Uday Mehta — Critiquing Empire and the Challenge of Representation: Gandhi and the Nationalists

Wednesday, April 14, 2021

12:00pm – 2:00pm EST

Commentators:
Faisal Devji
St. Antony's College, University of Oxford

Uday Singh Mehta is a renowned political theorist whose work encompasses a wide spectrum of philosophical traditions and issues, including the relationship between freedom and imagination, liberalism’s complex link with colonialism and empire, and, more recently, war, peace, and nonviolence. He is the author of two books, The Anxiety of Freedom: Imagination and Individuality in the Political Thought of John Locke (1992) and Liberalism and Empire: Nineteenth Century British Liberal Thought (2000), which won the J. David Greenstone Book Award from the American Political Science Association in 2002 for the best book in history and theory.

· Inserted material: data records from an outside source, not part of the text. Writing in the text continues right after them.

Ga2S3 (Iba2) was studied in r²SCAN, where its volumetric mass density equals 3.45 g/cm³, its energy relative to the most stable decomposition products equals 49 meV atom⁻¹ and its atomisation energy per atom equals 3.67 eV/atom. When Ga2S3 (Cc) is measured, the cohesive energy is 3.92 eV per atom (heats of formation). When Ga2S3 (monoclinic, wurtzite superstructure, Cc) is measured, the density is 3.77 g/cm³.

NbO₁₆Sb₅Ta₂ (P1̄) was studied in r²SCAN, where its formation energy from the elements equals -2.16 eV/atom.

Within r²SCAN, Ba₂GeSe₃ (P3₁) is found to have a shear modulus of elasticity of 15 GPa and a Young's modulus (Y) of 39 GPa.

Within r²SCAN, HfN₄ScTi₂ (C2/m) is found to have a volume of 10.5 A^3/atom.

Within r²SCAN, the (102) facet of Cs₁₃Ge₁₆LiMg (P2₁/c) is found to have a surface energy σ of 0.24 J/m^2.

Within r²SCAN, OsB (P-6m2) is found to have a shear modulus of elasticity of 233 GPa and a Young's modulus (Y) of 578 GPa.

CsLiBa2La4NF15 (Cmmm) was studied in HSE, where its computed VBM–CBM gap equals 4.75 eV.

Co₈Ge₈Li₃Ti₃V₅ (R3m) was studied in r²SCAN, where its volume equals 13.0 A^3/atom.

Within r2SCANh, HfMgN₂ (I4₁/amd) is found to have a computed smallest direct band-gap energy Eg,dir of 1.81 eV, a computed band gap with SOC of 1.74 eV, a volumetric mass density of 8.62 g/cm³ and an energy relative to the most stable decomposition products of -169 meV atom⁻¹.

Within r²SCAN, LiCu5Mg3Zn4Al4Se16 (P1) is found to have a formation energy from the elements of -0.88 eV/atom.

Within HSE, zinc pyroarsenate (Zn₂As₂O₇) (C2/c) is found to have a computed smallest direct band-gap energy Eg,dir of 4.32 eV and a computed band gap with SOC of 4.20 eV.

Within r²SCAN, GaGeTi₄ (P6̄m2) is found to have a volumetric mass density of 5.86 g/cm³, an energy relative to the most stable decomposition products of 27 meV atom⁻¹, an atomisation energy per atom of 4.78 eV/atom and a density of states at the Fermi level of 0.63 per eV per atom.

Within r2SCAN+rVV10, neutral V_Ag in Ag₂GaInSe₂Te₂ (C2) is found to have a total magnetic moment change ΔM upon vacancy formation of 0.00 μ_B.

The (001) surface of PbHg10Ge4Te20 (I-4) was studied in r²SCAN (remark: may be polar), where its surface energy σ equals 0.21 J/m^2.

orthorhombic magnesium silicon nitride (Pna2₁) was studied in r2SCAN+rVV10, where its volumetric mass density equals 3.16 g/cm³, its energy relative to the most stable decomposition products equals -215 meV atom⁻¹ and its atomisation energy per atom equals 5.48 eV/atom. Experimentally, it has a density of 3140 kg/m³ (ceramic, 300 K).

Within r²SCAN, AlCaMg₃NO₄ (R3m) is found to have a formation energy from the elements of -2.60 eV/atom.

Within a learned potential (on structures that it relaxed and DFT didn't), Li3NbO4 (I-42m) (ion: H, by: interstitial, directions: 3) is found to have a MLFF-predicted migration energy Em for 3D diffusion of H_i of 0.42 eV.

Within r²SCAN, the (100) surface of GaV3O9 (C2/c) is found to have a surface energy σ of 0.65 J/m^2.

Li₄₇NO₂₃Tc (Pm) was studied in r²SCAN, where its volume equals 8.0 A^3/atom.

Zr8Ga3Ge11BiTe (Amm2) was studied in r²SCAN, where its volumetric mass density equals 7.52 g/cm³ and its density of states at the Fermi level equals 0.264 per eV per atom.

Within HSE, CsNbO₆Te (Imma) is found to have a formation energy from the elements of -1.93 eV/atom.

Within r²SCAN, cobalt digermanide (CoGe₂) (I4/mcm) is found to have a volume of 13.7 A^3/atom.

The (123̄8) facet of AlCoMo₄Ti₂ (R3̄m) was studied in r²SCAN, where its workfunction equals 4.00 eV.

Within r²SCAN, MoO₅Po (P1̄) is found to have a bulk elastic modulus of 56 GPa.

Within r²SCAN, RbS₂Sm (R3̄m) is found to have a formation energy from the elements of -2.14 eV/atom.

MoTe6O6F30 (P-1) was studied in G0W0 with spin-orbit coupling, where its computed VBM–CBM gap equals 5.38 eV.

The (101) facet of B₂PrRu₂ (Fddd) was studied in r²SCAN, where its workfunction equals 3.62 eV.

LaIn3Te6 (P4/ncc) was studied in r2SCAN+rVV10, where its formation energy from the elements equals -0.74 eV/atom.

Within r2SCAN+rVV10, Cuᵢ in Cd₃SeTe₂ (Cc) is found to have a V(host + one Cu atom) − V(host) of 17.8 Å³.

The (110) surface of Ca2GeSiN4 (I-4) was studied in band alignment in G0W0 (on r2SCAN's bands), where its G₀W₀ ionization energy (IE) of the lowest-energy facet equals 5.82 eV and its EA (G0W0, most stable surface) equals 0.37 eV.

Within HSE, Ca₂N₈Si₅ (Cc) is found to have a formation energy from the elements of -1.29 eV/atom.

Within HSE06+D3, AsLi₂Rb₃Te₂Zn (Pmmn) is found to have a total magnetic moment per atom of 0.00 μ_B/atom.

Simulation summary

With PBEsol, we obtain for a film with its surfaces parallel to the (100) planes of SrMgAg5 (roughly 7 Å in thickness, outermost Ag sites occupied by Cu) (remark: doubtful) a density of states within about 0.2 eV of the Fermi level of 0.451 states/eV per atom.

Calculations on the NbRu2RhAl2 (110) surface [P4mm] (8.6 Å slab) with PBEsol yield a density of states within about 0.2 eV of the Fermi level of 0.608 states/eV per atom.

Calculations on the NbPtAu (001) surface [Cmcm] (4.6 Å slab) with PBEsol yield a density of states within about 0.2 eV of the Fermi level of 0.935 states/eV per atom.

With PBEsol, we obtain for the W2Fe3P (10-10) surface [P63/mmc] (12.3 Å slab) a density of states within about 0.2 eV of the Fermi level of 1.195 states/eV per atom, a spin polarisation near the Fermi level of -15.29 % and a largest spin moment on one atom of 2.140 μB.

Calculations on Nb4Ru5Ir [P-1] with r2SCAN+SOC yield a density of states within about 0.2 eV of the Fermi level of 0.602 states/eV per atom.

With LDA, we obtain for the Ca2Pd6Ga (001) surface [C2/m] (5.9 Å slab) a density of states within about 0.2 eV of the Fermi level of 0.287 states/eV per atom.

With LDA, we obtain for the TaNb8 (100) surface [I4/mmm] (19.6 Å slab) a density of states within about 0.2 eV of the Fermi level of 1.291 states/eV per atom.

Calculations on TaMn [Pm-3m] with HSE06 yield a density of states within about 0.2 eV of the Fermi level of 0.176 states/eV per atom and a mean Fermi velocity of 8.372 10⁵ m/s.

Calculations on the RuRhAl2 (110) surface [Fm-3m] (8.4 Å slab) with r2SCAN yield a density of states within about 0.2 eV of the Fermi level of 0.436 states/eV per atom.

With HSE06, we obtain for the Mo2C (11-20) surface [R-3m] (10.4 Å slab) a density of states within about 0.2 eV of the Fermi level of 0.577 states/eV per atom.

With PBEsol, we obtain for the Ir2Co (100) surface [C2/m] (4.7 Å slab) a density of states within about 0.2 eV of the Fermi level of 1.563 states/eV per atom, a spin polarisation near the Fermi level of -16.12 % and a largest spin moment on one atom of 1.145 μB.

Calculations on the (11-20) surface of Cu3Al4 [R-3m] (5.6 Å film) with r2SCAN yield a density of states within about 0.2 eV of the Fermi level of 0.356 states/eV per atom.

Calculations on CaPtPdIn [F-43m] with rev-vdW-DF2 yield a density of states within about 0.2 eV of the Fermi level of 0.479 states/eV per atom and a mean Fermi velocity of 7.176 10⁵ m/s.

Calculations on the Mg5Rh4Pd (110) surface [P4/mmm] (4.4 Å slab) with PBEsol yield a density of states within about 0.2 eV of the Fermi level of 1.299 states/eV per atom.

Calculations on the ZrIrCoZn (110) surface [F-43m] (8.7 Å slab) with HISS+SOC yield a density of states within about 0.2 eV of the Fermi level of 0.289 states/eV per atom.

With BLYP, we obtain for the Nb4O5 (001) surface [P42/nmc] (9.6 Å slab) a density of states within about 0.2 eV of the Fermi level of 0.384 states/eV per atom.

With HSE06, we obtain for the VNiGe (110) surface [P21/m] (11.3 Å slab) a density of states within about 0.2 eV of the Fermi level of 0.480 states/eV per atom.

With r2SCAN, we obtain for a film with its surfaces parallel to the (100) planes of Mg2Ag2In (approximately 8 Å thick, indexed in the ordered unit cell, with Au on the outermost Ag sites) a density of states within about 0.2 eV of the Fermi level of 0.370 states/eV per atom.

Calculations on the Mg3Zr2 (10-11) surface [R-3m] (11.0 Å slab) with HSE06 yield a density of states within about 0.2 eV of the Fermi level of 0.632 states/eV per atom.

With vdW-DF3-opt1, we obtain for the (100) surface of TaAu5 [C2/m] (6.0 Å film) a density of states within about 0.2 eV of the Fermi level of 0.540 states/eV per atom.

With HSE06, we obtain for the YGe (001) surface [I41/amd] (16.0 Å slab) a density of states within about 0.2 eV of the Fermi level of 0.560 states/eV per atom.

With PBEsol, we obtain for Sr2GaSbP [P21/m] a density of states within about 0.2 eV of the Fermi level of 0.366 states/eV per atom.

With LDA, we obtain for InSn2Sb [I-42d] a density of states within about 0.2 eV of the Fermi level of 0.071 states/eV per atom.

With HSE06, we obtain for the Ni3C (11-20) surface [P6322] (11.3 Å slab) a density of states within about 0.2 eV of the Fermi level of 0.380 states/eV per atom.

With r2SCAN, we obtain for a film with its surfaces parallel to the (110) planes of Ti2TaIr (roughly 9 Å in thickness, outermost Ir sites occupied by Ni) a density of states within about 0.2 eV of the Fermi level of 0.865 states/eV per atom.

Calculations on the BaGa2Si2 (100) surface [Cmcm] (8.5 Å slab) with LDA yield a density of states within about 0.2 eV of the Fermi level of 0.279 states/eV per atom.

With PBEsol, we obtain for a film with its surfaces parallel to the (0001) planes of V (roughly 11 Å in thickness, outermost V sites occupied by Ti) a density of states within about 0.2 eV of the Fermi level of 1.646 states/eV per atom.

With HISS, we obtain for the (100) surface of CoPtNi2 [I-4m2] (5.4 Å film) (remark: doubtful: the cells may be in different spin or electronic states, so their differences needn't come from the stated change) a density of states within about 0.2 eV of the Fermi level of 0.263 states/eV per atom, a spin polarisation near the Fermi level of -33.68 % and a largest spin moment on one atom of 2.425 μB.

Calculations on the Ti3Ga2N (001) surface [P4132] (10.2 Å slab) with SOGGA yield a density of states within about 0.2 eV of the Fermi level of 0.767 states/eV per atom.

Calculations on the Ba5Mg (100) surface [C2/m] (20.5 Å slab) with r2SCAN+D3(BJ) yield a density of states within about 0.2 eV of the Fermi level of 1.513 states/eV per atom.

Calculations on the SrCaZn2Sn2 (11-20) surface [P3m1] (7.0 Å slab) with PBEsol yield a density of states within about 0.2 eV of the Fermi level of 0.395 states/eV per atom.

With HSE06, we obtain for NbGa [I41/amd] a density of states within about 0.2 eV of the Fermi level of 0.207 states/eV per atom.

Simulation summary

At the PBE level, CoNi3Si8 in C2/m ([010]–[100] shear strain: +3.6%) shows a density of states within about 0.4 eV of the Fermi level of 0.219 states/eV per atom, an energy relative to the unstrained cell of 2.630 meV/atom and a shear stress of 1.727 GPa.
According to PBEsol, Fe3Co2Pt in P4/mmm (-0.75% (001) biaxial strain) has a density of states within about 0.4 eV of the Fermi level of 1.020 states/eV per atom, a spin polarisation near the Fermi level of -46.42 %, a largest spin moment on one atom of 2.710 μB and a mean in-plane stress, positive in tension of -0.651 GPa.
At the LDA level, cubic palladium disulfide shows a density of states within about 0.4 eV of the Fermi level of 0.549 states/eV per atom.
At the PBEsol level, elemental bismuth in Pmma (remark: doubtful) shows a density of states within about 0.4 eV of the Fermi level of 0.545 states/eV per atom.
At the PBE level, Ti4Co7Ge6 in Im-3m (remark: doubtful) shows a density of states within about 0.4 eV of the Fermi level of 0.611 states/eV per atom.
At the LDA level, ZrPt3Se8 in P2/m (-0.8% (001) biaxial strain) shows a density of states within about 0.4 eV of the Fermi level of 0.278 states/eV per atom.
According to PBE, L12 Fe3Pd (moments aligned ferromagnetically) has a density of states within about 0.4 eV of the Fermi level of 1.078 states/eV per atom, a spin polarisation near the Fermi level of -67.26 % and a largest spin moment on one atom of 2.741 μB.
At the r2SCAN level, Te2MoSe9 in Cmmm shows a density of states within about 0.4 eV of the Fermi level of 1.004 states/eV per atom.
According to PBEsol, IrCo in R-3m (+2.4% [0001] uniaxial strain, lateral dimensions fixed) has a density of states within about 0.4 eV of the Fermi level of 1.252 states/eV per atom, a largest spin moment on one atom of 1.685 μB, an energy relative to the unstrained cell of 11.28 meV/atom and a uniaxial stress, positive in tension of 12.44 GPa.
According to PBEsol, HfVO4 in P21/c (ε_[010] = -0.8%, uniaxial) has a density of states within about 0.4 eV of the Fermi level of 0.419 states/eV per atom, a largest spin moment on one atom of 0.987 μB, an energy relative to the unstrained cell of 0.353 meV/atom and a uniaxial stress, positive in tension of -1.190 GPa.
According to LDA, Al2B4N5As in P3m1 has a density of states within about 0.4 eV of the Fermi level of 0.152 states/eV per atom.
At the PW91 level, SnGeSe4 in P21/c (ε_[010] = +0.8%, uniaxial) (remark: doubtful) shows a density of states within about 0.4 eV of the Fermi level of 0.211 states/eV per atom.
At the LAK level, WTiRu2O8 in P2/m shows a density of states within about 0.4 eV of the Fermi level of 0.481 states/eV per atom.
According to PBE+D3(BJ), W3SnSSe7 in P3m1 (-1.6% (0001) biaxial strain) has a density of states within about 0.4 eV of the Fermi level of 0.170 states/eV per atom, an energy relative to the unstrained cell of 7.019 meV/atom and a mean in-plane stress, positive in tension of -3.485 GPa.
At the AM05 level, CdCrSSe in R3m shows a density of states within about 0.4 eV of the Fermi level of 0.325 states/eV per atom and a largest spin moment on one atom of 3.251 μB.
According to GFN1-xTB (tight binding), Mo3ReS8 in Pmm2 (+1% [001] uniaxial strain, lateral dimensions fixed) (remark: doubtful: it relaxed to a cell whose proportions differ from the given one's by over 8%) has a density of states within about 0.4 eV of the Fermi level of 0.233 states/eV per atom, an energy relative to the unstrained cell of 0.637 meV/atom and a uniaxial stress, positive in tension of 1.242 GPa.
According to LDA, LiMn2S4 in Fd-3m (remark: doubtful) has a density of states within about 0.4 eV of the Fermi level of 0.457 states/eV per atom and a spin polarisation near the Fermi level of -81.55 %.
At the PBE level, WNbSe4 in P-3m1 shows a density of states within about 0.4 eV of the Fermi level of 0.386 states/eV per atom.
According to WC, PdRu5GeSi5 in P4mm has a density of states within about 0.4 eV of the Fermi level of 0.556 states/eV per atom.
According to r2SCAN, TaVNbCN2 in Amm2 ((010) plane strained biaxially by +3%, remaining dimensions unchanged) has a density of states within about 0.4 eV of the Fermi level of 0.294 states/eV per atom, an energy relative to the unstrained cell of 38.65 meV/atom and a mean in-plane stress, positive in tension of 17.97 GPa.
At the PBE+D3(BJ) level, W2Zr2S3Se5 in P3m1 shows a density of states within about 0.4 eV of the Fermi level of 0.222 states/eV per atom.
According to PBE, dipalladium silicide in Pnma has a density of states within about 0.4 eV of the Fermi level of 0.197 states/eV per atom.
According to WC, Ti4PtAl7 in Pmmm has a density of states within about 0.4 eV of the Fermi level of 0.573 states/eV per atom.
According to PBEsol, selenospinel CuRh2Se4 (-0.5% (110) biaxial strain) (remark: doubtful: the average over energy may be far from the value at the Fermi level itself, and can even change the other way) has a density of states within about 0.4 eV of the Fermi level of 0.436 states/eV per atom.
At the PBE level, Si7Ge3Sn4 in R3m (at 3 gigapascals) shows a density of states within about 0.4 eV of the Fermi level of 0.127 states/eV per atom.
At the vdW-DF2 level, WHf3Se2Te6 in P3m1 shows a density of states within about 0.4 eV of the Fermi level of 0.362 states/eV per atom.
At the vdW-DF-cx level, ZrTiSi4 in C2/m (+0.8% (100) biaxial strain) shows a density of states within about 0.4 eV of the Fermi level of 0.273 states/eV per atom.
At the PBEsol level, ZrTaNbN3 in C2/c (+1% uniaxial strain along [001]) shows a density of states within about 0.4 eV of the Fermi level of 0.349 states/eV per atom.
At the rSCAN level, SnSi2CGe2 in P3m1 (ε_[0001] = -3%, uniaxial) (remark: doubtful) shows a density of states within about 0.4 eV of the Fermi level of 0.082 states/eV per atom.
According to PBEsol, ZnMn2Te4 in Fd-3m has a density of states within about 0.4 eV of the Fermi level of 0.492 states/eV per atom, a spin polarisation near the Fermi level of 38.00 % and a largest spin moment on one atom of 3.673 μB.
At the PBE level, pyrite-type osmium(IV) sulfide (remark: doubtful) shows a density of states within about 0.4 eV of the Fermi level of 0.062 states/eV per atom.
At the PBE+D3(BJ) level, HfMoSe4 in P-3m1 (-0.75% (0001) biaxial strain) shows a density of states within about 0.4 eV of the Fermi level of 0.201 states/eV per atom, an energy relative to the unstrained cell of 1.606 meV/atom and a mean in-plane stress, positive in tension of -1.427 GPa.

In 2002, he was one of ten recipients of the “Carnegie Scholars” prize awarded to “scholars of exceptional creativity.” He is currently completing a book on M. K. Gandhi’s critique of political rationality.
 
Mehta received his undergraduate education at Swarthmore College, where he studied mathematics and philosophy, and holds a Ph.D. in political philosophy from Princeton University. He has held teaching positions at a number of universities, including Princeton, Cornell, MIT, University of Chicago, University of Pennsylvania, and Hull. He came to the Graduate Center in the fall of 2010 from Amherst College, where he served as Clarence Francis Professor in the Social Sciences.